3rd Climate Change Technology Conference
How can small wind turbines be best designed to produce energy for office buildings in urban settings? Can fuel storage systems for zero-emission hydrogen fuel cell cars be engineered to minimize safety risks for occupants and the environment? Is it feasible to build a rooftop greenhouse on a commercial building that can produce vegetables and surplus energy to heat
an adjoining building in a cold climate like Montreal?
[Conference photos are available on the Faculty flickr page.]
Those are just three examples of engineering innovations for sustainability presented at the EIC (Engineering Institute of Canada) Climate Change Technology Conference 2013, hosted at Concordia University from May 27 to May 29. Concordia engineering graduate students had an opportunity to present their papers at a leading-edge Canadian and international forum for the exchange of ideas on climate change.
"The students are excited about their work and it's very motivating for them to present their results to an audience like this," says Marius Paraschivoiu, professor in mechanical and industrial engineering. Paraschivoiu is the main conference organizer and holds a research chair in the production and storage of clean energy.
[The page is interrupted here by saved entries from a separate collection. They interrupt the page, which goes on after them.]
{"formula": "MoAl", "sg": "Pmma", "xc": "RPA@r2SCAN", "remark": "doubtful: it includes the strain energy of another functional's geometry", "formation enthalpy [eV per atom]": -0.11}
{"formula": "In3GaP2Sb2", "sg": "Cm", "xc": "HSE06", "formation enthalpy [eV per atom]": -0.24}
{"formula": "TiAlNb2O8", "sg": "C222", "xc": "TM", "formation enthalpy [eV per atom]": -2.83}
{"formula": "magnesium metastannate", "sg": "Imma", "xc": "PBEsol", "formation enthalpy [eV per atom]": -2.04}
{"formula": "Ca2MgSe3", "sg": "P-3m1", "xc": "PBEsol+D3(BJ)", "formation enthalpy [eV per atom]": -1.94}
{"formula": "Bi2SSe2", "sg": "Pnnm", "xc": "r2SCAN", "formation enthalpy [eV per atom]": -0.36}
{"formula": "AgIn4", "sg": "C2/m", "xc": "r2SCAN", "formation enthalpy [eV per atom]": 0.02}
{"formula": "YSbO4", "sg": "Cmmm", "xc": "vdW-DF-cx", "remark": "doubtful: it includes the strain energy of another functional's geometry", "formation enthalpy [eV per atom]": -2.32}
{"formula": "ordered Al2Te0.5S2.5", "sg": "P1", "xc": "r2SCAN+D3(BJ)", "remark": "doubtful: it includes the strain energy of another functional's geometry", "formation enthalpy [eV per atom]": -1.14}
{"formula": "MgAg2SiS4", "sg": "P-42m", "xc": "mBEEF", "formation enthalpy [eV per atom]": -0.74}
{"formula": "SrPbLaTaO6", "sg": "Cm", "xc": "r2SCAN", "formation enthalpy [eV per atom]": -2.94}
{"formula": "LiFe2SiP", "sg": "I4mm", "xc": "r2SCAN", "formation enthalpy [eV per atom]": -0.25}
{"formula": "BaSrCuGa", "sg": "R3m", "xc": "PBEsol", "formation enthalpy [eV per atom]": -0.23}
{"formula": "BaCa2I2Br4", "sg": "C2", "xc": "PBEsol", "formation enthalpy [eV per atom]": -2.11}
{"formula": "AuPd2Al4", "sg": "Cmmm", "xc": "r2SCAN+SOC", "formation enthalpy [eV per atom]": -0.66}
{"formula": "MoNi6In", "sg": "P4/mmm", "xc": "LDA", "formation enthalpy [eV per atom]": -0.13}
{"formula": "Zn2Ge2P3Bi", "sg": "C2", "xc": "r2SCAN+SOC", "formation enthalpy [eV per atom]": -0.11}
{"formula": "ScHf2Zr2", "sg": "C2/m", "xc": "r2SCAN", "formation enthalpy [eV per atom]": 0.07}
{"formula": "Cd2Zn2S3Se", "sg": "Pmm2", "xc": "r2SCAN", "formation enthalpy [eV per atom]": -0.86}
{"formula": "Hf3Ni2IrCu3Al3", "sg": "Imm2", "xc": "r2SCAN", "formation enthalpy [eV per atom]": -0.57}
{"formula": "LaRhAu2", "sg": "I4/mmm", "xc": "mBEEF", "formation enthalpy [eV per atom]": -0.64}
{"formula": "Be2Mg2OTe3", "sg": "P-4m2", "xc": "PBEsol", "formation enthalpy [eV per atom]": -0.64}
{"formula": "Ta2Ni4Al3Ge3", "sg": "I4/mmm", "xc": "MS-B86bl", "formation enthalpy [eV per atom]": -0.34}
{"formula": "Au2In", "sg": "I4/mmm", "xc": "LDA", "formation enthalpy [eV per atom]": -0.16}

Simulation summary

(100)-oriented As1 Ba1 Bi1 Cu1 surface in P4/nmm, 10.9 Å thick film; DFT (LDA) (remark: doubtful: it includes the strain energy of another functional's geometry); surface energy per unit area: 0.73 J m-2
(101)-oriented Cr8 Mo1 surface in I4/mmm, 8.1 Å thick film; DFT-PBEsol; surface energy per unit area: 3.70 J m-2
(110)-oriented Ca1 Ru1 Y2 surface in P4/mmm, 7.2 Å thick film; DFT-HSE06 (remark: doubtful: it includes the strain energy of another functional's geometry); surface energy per unit area: 1.01 J m-2
(010)-oriented Bi1 Br1 O2 Sr1 surface in P2_1/m, 6.4 Å thick film; PBEsol+D3(BJ) (remark: doubtful: it includes the strain energy of another functional's geometry); surface energy per unit area: 0.82 J m-2
ScNiAl4 in P21/m, (110) surface, 7.6 Å film; BEEF-vdW (remark: doubtful: it includes the strain energy of another functional's geometry); surface energy per unit area: 1.69 J m-2
(10-11)-oriented Au2 In2 Sn1 surface in P-3m1, 10.1 Å thick film; r2SCAN+SOC; surface energy per unit area: 0.63 J m-2
(100)-oriented Cl4 H1 Na5 surface in I4/mmm, 5.9 Å thick film; WC; surface energy per unit area: 0.40 J m-2
(100)-oriented C1 F1 La1 N2 surface in Cmcm, 5.8 Å thick film; r2SCAN+SOC (remark: doubtful: it includes the strain energy of another functional's geometry); surface energy per unit area: 0.86 J m-2
(100)-oriented Ge1 La1 N1 Pd1 surface in P4/nmm, 5.9 Å thick film; DFT-HSE06 (remark: doubtful: it includes the strain energy of another functional's geometry); surface energy per unit area: 1.11 J m-2
(110)-oriented Ir1 Ni1 Y2 surface in Amm2, 8.4 Å thick film; HSE12 (remark: doubtful: it includes the strain energy of another functional's geometry); surface energy per unit area: 1.20 J m-2
(001)-oriented C2 Nb2 V1 surface in C2/m, 16.5 Å thick film; PET-MAD-S 1.6 (machine-learned potential); surface energy per unit area: 2.76 J m-2
Fe2HfSi2 in Pbcm, (010) surface, 10.4 Å film; SevenNet-l3i5 (machine-learned potential); surface energy per unit area: 2.31 J m-2
LiSnS2 in R-3m, (10-10) surface, 8.7 Å film; DFT-r2SCAN; surface energy per unit area: 0.31 J m-2
(110)-oriented ordered W0.5Mo0.5Si surface in P4mm, 6.7 Å thick film; PET-OMat-S (machine-learned potential); surface energy per unit area: 2.19 J m-2
(100)-oriented Ge1 Li2 Pb1 Se4 surface in I-42m, 6.8 Å thick film; DFT-HSE06; surface energy per unit area: 0.27 J m-2
Mg3Gd in Fm-3m, (110) surface, 5.1 Å film; DFT-HSE06 (remark: not the ground state; doubtful: it includes the strain energy of another functional's geometry); surface energy per unit area: 0.83 J m-2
Compound	Method	Theoretical band gap [eV]	experiment
chalcopyrite cadmium germanium arsenide	HSE	0.5	band gap = 0.57 eV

crystal, symmetry, case, method, result
Tl2PtCl5Br, I4mm, "(100) surface, 10.4 Å film", HSE06, surface energy γ 0.07 J/m2
Ti3Pd5, P4/mmm, "Cd substituting for Pd (next to 5 Pd and 5 Ti), 20% Cd", HSE06, density of states N(E) averaged over approximately EF ± 0.4 eV 0.544 states/eV per atom
La₃RhIn₃Si₂, "P31m, No. 157", "neutral In antisite on the La site, 27-atom cell, from the pure elements", PET-OMAD-S (machine-learned potential), defect formation energy 1.89 eV
Nb7Mo5, Cmmm, "neutral Mo vacancy (next to 8 Nb), 24-atom cell, Mo-rich", r2SCAN, defect formation energy 3.11 eV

The conference featured peer-reviewed presentations from leading scientists on a wide range of topics such as mitigating greenhouse gas emissions, the Canadian Arctic, extreme events and disaster management, and net-zero energy buildings. "This was the first time the conference was held in Quebec. We want to get engineers and engineering students talking about climate change, and to learn more about the opportunities for them to contribute practical solutions and have an impact in many different ways," says Paraschivoiu.
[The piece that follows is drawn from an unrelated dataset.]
Computed values

r2SCAN gives LaCuAu [P-6m2, #187] a modulus of the copper nuclear quadrupole coupling e²Qq/h of 36.6 MHz and a highest NQR transition frequency for Cu of 18.3 MHz. r2SCAN predicts that Zr3Al2O [P4132] has a modulus of the aluminum nuclear quadrupole coupling e²Qq/h of 5.98 MHz, a highest NQR transition frequency for Al of 1.79 MHz, a main component Vzz of the EFG tensor at O of 0.82 ×10²¹ V/m², a (Vxx − Vyy)/Vzz at the O site of 0.00, a modulus of the oxygen nuclear quadrupole coupling e²Qq/h of 0.511 MHz and a highest NQR transition frequency for O of 0.153 MHz. r2SCAN predicts that Nb2V3Ge [R-3m, #166] has a modulus of the vanadium nuclear quadrupole coupling e²Qq/h of 2.09 MHz, a highest NQR transition frequency for V of 0.417 MHz, a main component Vzz of the EFG tensor at Ge of -8.11 ×10²¹ V/m², a (Vxx − Vyy)/Vzz at the Ge site of 0.00, a modulus of the germanium nuclear quadrupole coupling e²Qq/h of 38.4 MHz and a highest NQR transition frequency for Ge of 6.40 MHz. r2SCAN predicts that Hf2NbMn9 [R-3m] has a modulus of the niobium nuclear quadrupole coupling e²Qq/h of 26.9 MHz and a highest NQR transition frequency for Nb of 4.34 MHz. r2SCAN gives Sr2Rh3CuZn4 [P-4m2, #115] a modulus of the copper nuclear quadrupole coupling e²Qq/h of 26.1 MHz and a highest NQR transition frequency for Cu of 13.1 MHz. r²SCAN+rVV10 predicts that Pd2Bi3 [R-3c, #167] has a modulus of the bismuth nuclear quadrupole coupling e²Qq/h of 318 MHz and a highest NQR transition frequency for Bi of 51.7 MHz. r2SCAN predicts that Ca2InSn2 [P4/mbm, #127] has a modulus of the indium nuclear quadrupole coupling e²Qq/h of 49.3 MHz, a highest NQR transition frequency for In of 8.21 MHz, a main component Vzz of the EFG tensor at Sn of -23.8 ×10²¹ V/m² and a (Vxx − Vyy)/Vzz at the Sn site of 0.10. r2SCAN gives CaCo4Sn2Ge4 [I-42m, #121] a modulus of the germanium nuclear quadrupole coupling e²Qq/h of 79.8 MHz and a highest NQR transition frequency for Ge of 13.3 MHz. r2SCAN gives CaLaCu [Cmcm] a modulus of the lanthanum nuclear quadrupole coupling e²Qq/h of 39.4 MHz, a highest NQR transition frequency for La of 8.44 MHz, a main component Vzz of the EFG tensor at Cu of 5.47 ×10²¹ V/m², a (Vxx − Vyy)/Vzz at the Cu site of 0.20, a modulus of the copper nuclear quadrupole coupling e²Qq/h of 29.1 MHz and a highest NQR transition frequency for Cu of 14.7 MHz. r²SCAN+U gives MnIn2F6 [P-1, #2] a modulus of the indium nuclear quadrupole coupling e²Qq/h of 377 MHz and a highest NQR transition frequency for In of 61.1 MHz. r2SCAN gives Li3CrV2Se6 [C2/m, #12] a modulus of the vanadium nuclear quadrupole coupling e²Qq/h of 3.13 MHz and a highest NQR transition frequency for V of 0.653 MHz. r2SCAN predicts that NaMg2IO6 [Pnnm, #58] has a modulus of the magnesium nuclear quadrupole coupling e²Qq/h of 4.51 MHz, a highest NQR transition frequency for Mg of 1.34 MHz, a main component Vzz of the EFG tensor at I of -2.79 ×10²¹ V/m², a (Vxx − Vyy)/Vzz at the I site of 0.31, a modulus of the iodine nuclear quadrupole coupling e²Qq/h of 46.4 MHz and a highest NQR transition frequency for I of 13.7 MHz. r²SCAN+U gives CuMg2Ta2O8 [C2/c] a modulus of the magnesium nuclear quadrupole coupling e²Qq/h of 7.36 MHz, a highest NQR transition frequency for Mg of 2.10 MHz, a main component Vzz of the EFG tensor at Ta of 18.0 ×10²¹ V/m², a (Vxx − Vyy)/Vzz at the Ta site of 0.28, a modulus of the tantalum nuclear quadrupole coupling e²Qq/h of 1379 MHz and a highest NQR transition frequency for Ta of 293 MHz. r2SCAN predicts that TiRuRhSb [I-4m2] has a modulus of the ruthenium nuclear quadrupole coupling e²Qq/h of 24.7 MHz, a highest NQR transition frequency for Ru of 7.40 MHz, a main component Vzz of the EFG tensor at Rh of -1.71 ×10²¹ V/m², a (Vxx − Vyy)/Vzz at the Rh site of 0.00, a main component Vzz of the EFG tensor at Sb of 3.16 ×10²¹ V/m² and a (Vxx − Vyy)/Vzz at the Sb site of 0.00. r²SCAN+rVV10 predicts that C8H4Cl2CuN2S4 [C2/m, #12] has a modulus of the nitrogen nuclear quadrupole coupling e²Qq/h of 2.78 MHz and a highest NQR transition frequency for N of 2.19 MHz. r²SCAN+U predicts that Bi2NiRhO6 [P2_1/c, #14] has a modulus of the nickel nuclear quadrupole coupling e²Qq/h of 6.05 MHz, a highest NQR transition frequency for Ni of 3.39 MHz, a main component Vzz of the EFG tensor at Rh of -2.42 ×10²¹ V/m² and a (Vxx − Vyy)/Vzz at the Rh site of 0.75. r2SCAN gives CaIrIn [Pnma, #62] a modulus of the indium nuclear quadrupole coupling e²Qq/h of 122 MHz and a highest NQR transition frequency for In of 19.9 MHz. r2SCAN gives Li2SrSnO4 [I-42m, #121] a modulus of the oxygen nuclear quadrupole coupling e²Qq/h of 4.94 MHz and a highest NQR transition frequency for O of 1.48 MHz. r²SCAN+rVV10 gives KMgRuCl6 [P312] a modulus of the magnesium nuclear quadrupole coupling e²Qq/h of 1.09 MHz, a highest NQR transition frequency for Mg of 0.311 MHz, a main component Vzz of the EFG tensor at Ru of 17.0 ×10²¹ V/m², a (Vxx − Vyy)/Vzz at the Ru site of 0.69, a modulus of the ruthenium nuclear quadrupole coupling e²Qq/h of 189 MHz and a highest NQR transition frequency for Ru of 52.6 MHz. r2SCAN predicts that RbEuBeF6 [P2_1/m, #11] has a modulus of the beryllium nuclear quadrupole coupling e²Qq/h of 0.082 MHz and a highest NQR transition frequency for Be of 0.046 MHz. r²SCAN+U gives Ba2CuIr3O12 [P-1, #2] a modulus of the copper nuclear quadrupole coupling e²Qq/h of 62.5 MHz and a highest NQR transition frequency for Cu of 31.5 MHz. r2SCAN predicts that BaGaAsO [P6_3mc, #186] has a modulus of the gallium nuclear quadrupole coupling e²Qq/h of 20.9 MHz, a highest NQR transition frequency for Ga of 10.5 MHz, a main component Vzz of the EFG tensor at As of -16.3 ×10²¹ V/m², a (Vxx − Vyy)/Vzz at the As site of 0.00, a modulus of the arsenic nuclear quadrupole coupling e²Qq/h of 123 MHz and a highest NQR transition frequency for As of 61.3 MHz. r²SCAN+U predicts that ErCrO4 [I4_1/a, #88] has a modulus of the oxygen nuclear quadrupole coupling e²Qq/h of 3.26 MHz and a highest NQR transition frequency for O of 0.911 MHz. r²SCAN+rVV10 gives C18H26Cl2N2 [P-1, #2] a modulus of the chlorine nuclear quadrupole coupling e²Qq/h of 7.20 MHz and a highest NQR transition frequency for Cl of 3.75 MHz.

A global view on climate change and economic issues was covered by keynote speaker Donald Johnston, who was a cabinet minister in the Canadian government and secretary-general of the Organization for Economic Co-operation and Development (OECD), where he created the OECD Ministerial Round Table on Sustainable Development. Other notable speakers included Norwegian Ambassador to Canada, Mona Elisabeth Brother, and a roster of international and Canadian experts in the Food and Population, Water and Energy plenary sessions.
Diane Bastien, a doctoral student in building engineering with a specialization in solar energy, helped to review the papers submitted and organized three sessions for the Net-Zero Energy Buildings and Communities track at the conference. Bastien presented a research paper on the potential net energy benefits that can result from attaching optimally designed solariums or rooftop greenhouses to large commercial and institutional buildings and houses in Quebec.
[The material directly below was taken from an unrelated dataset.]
First-principles data

When the La-Pt-Zn compound LaPt<sub>2</sub>Zn<sub>4</sub> (P4<sub>2</sub>/mnm, No. 136) is calculated with r2SCAN+SOC, the computed VBM–CBM gap is 0.00 eV.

"I developed a model to design rooftop greenhouses attached to buildings so they become net energy producers rather than energy sinks. By careful design and using high quality materials, it's possible to retrofit existing buildings with greenhouses to generate surplus heat and grow vegetables while offering additional floor area," says Bastien.
The award-winning student also found that covering one per cent of commercial and institutional buildings in Quebec with rooftop greenhouses could provide enough vegetables to feed 300,000 people without increasing the province's total energy consumption. Bastien used building simulation software to model the net energy impacts of different designs. This summer she plans to build a small solarium and run experiments to assess the energy impacts in Concordia's spectacular new Solar Simulator-Environmental Chamber lab, a facility that will be showcased to conference participants.
Graduate students from Paraschivoiu's lab presented papers on hydrogen storage system safety and vertical axis small wind turbines to produce energy on small farmsand in cities. While some concepts presented at the conference -- like Bastien's rooftop greenhouse -- are applicable today, others will take more time to be realized. "Our lab generally works on medium-term solutions, not short-term or long-term. We do research for technologies that will happen in the next 5 or 20 years, not 200 years," says Paraschivoiu.